## [Assignment]
According to the post about building PyTorch with LMS support, how much VRAM does the writer's PC have?

## [Document text]
━━━━━━━━━━━━━━━━
How to build PyTorch with LMS support for CUDA 10.2 in Pop!_OS 20.04.

Aldrian Kwan
5 min readJun 15, 2020
Pytorch Logo
“PyTorch, the PyTorch logo, and any related marks are trademarks of Facebook, Inc.”

First time writing in Medium. I wanted to document the process while troubleshooting the problem, so I took it as an opportunity to write a Medium post. Let’s do this!

Background

At the time of writing, I was learning super-resolution using deep learning with fast.ai. My PC has 8GB VRAM, but my model produced OOM-errors while training. The solution was simple: just use a compute engine instance from GCP and call it a day.

While using the GCP CE instance, I noticed that while training the model, it always took almost all of the VRAM available in that instance, but never produced any OOM-errors. That’s when I saw the python process also consumed around 20GB ish of the System RAM. I googled away and found IBM’s large model support for PyTorch will allow my model to use System RAM.

As a self-proclaimed system tinkering hobbyist, I want to have that “Unified Memory” (not a valid term) in my system to take advantage of my PC. Besides, keeping your GCP instance off when not using it is quite a hassle for me. That and without access to a credit card is just a turndown (I used a visa-capable debit card, but I needed to continuously remind myself to keep the funds in that card, which is also a turndown).
━━━━━━━━━━━━━━━━
## [Source material]

DFT results

Formula; Case; Functional; Remark; Result
unpassivated GaAs(110) surface; "etch step (*AsF)(*F)GaF2 → the surface without it + GaF3(g) (GaF3 leaving; once the site has reacted with 3 F2), periodic surface cell, 1.35 nm² in area"; r2SCAN+rVV10; -; ZPE(separated products) − ZPE(reactants) -0.03 eV
amorphous InGaZnO4 with 6.9 OH per nm²; "F atom (in ClF; bonded to Cl; accepting an H bond from O) of reacted ClF3 (split into ClF2O (with O from the slab, on In) and F (on In)), coverage 0.86 per nm²"; r2SCAN ΔSCF on r2SCAN+rVV10 geometries; "its lab check passed, but had no case like this; one small patch, and a learned potential made the glass; the surface is metastable, as it has a lower form; other products may be lower; less sure, as electrons probably drifted into a level that the hole pulls down"; F 1s core-electron binding energy (CEBE) from the adsorbate-free substrate's vacuum level on a scale anchored to one measured line 689.29 eV
C dangling bond (backed by three C, a C on a Si site of the top layer) with N in place of the C near the interface of SiO2 on the polar faces of 4H-SiC (model 4); depth 1.1 Å in the 4H-SiC, SiO2 on Si-face (0001), interface 1; HISS; "one site in one model; shallow levels aren't counted"; "most stable defect charge state at the valence-band edge of 4H-SiC 1 e; thermodynamically stable charge state with the Fermi level at the 4H-SiC CBM 0.00 e"
zincblende Si0.5Ge0.5; defect pair of Ge-site P and a Si-site vacancy (P_Ge–V_Si), an ordered alloy, charge 0, spin 1/2, about Cs symmetry, nucleus: Si with 4 Ge at 2.40 to 2.41 Å, 6.1 Å from the atom with the most spin, mean of 2 alike; DD-PBE0 on HSE06 geometries; the isotropic part lacks core polarization; "²⁹Si isotropic hyperfine coupling constant -11.7 MHz; b(²⁹Si) (A∥ = a + 2b) -2.43 MHz"
the reaction ZnF* + H* → Zn* + HF* on Rh(111); -; r2SCAN+rVV10//rev-vdW-DF2; "the same calculation in rev-vdW-DF2 missed its lab check; the saddle is only one stage's, and another may be higher; DFT didn't follow the whole path; the slab's lower magnetic state isn't used; the top lies below the separated reactants or products"; activation energy Ea (reference: reactants adsorbed separately) 1.01 eV
H2O* + I* -> HI* + OH* step on the Al-terminated θ-CuAl2(001) slab; -; optB88-vdW//rev-vdW-DF2; the same calculation in rev-vdW-DF2 missed its lab check; activation energy Ea (reference: reactants adsorbed separately) 0.67 eV
clean (0001) surface of cobalt; "reaction Hf(NMe2)4 → Hf(NMe2)3* + NMe2* (Hf(NMe2)4 = tetrakis(dimethylamido)hafnium) at a full inhibitor layer of butanethiol (bound by BuSH → C4H9S* + ½ H2; 6.1 per nm²), less one molecule per cell,, surface cell area 1.47 nm², p = 10 Pa"; transition-state theory on r2SCAN+rVV10; "not checked against measurements; a structure isn't fully relaxed; a surface atom is drawn up, over an unknown barrier; from a constrained structure, not a true saddle; the final products' energy is unknown; with estimated vibrations"; "log10 of the net rate per site in s⁻¹ at 150 °C, ignoring competing reactions -50.9; log10 of the net rate per site in s⁻¹ at 250 °C, ignoring competing reactions -42.2; log10 of the net rate per site in s⁻¹ at 350 °C, ignoring competing reactions -36.3"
━━━━━━━━━━━━━━━━
## [Written response]
8GB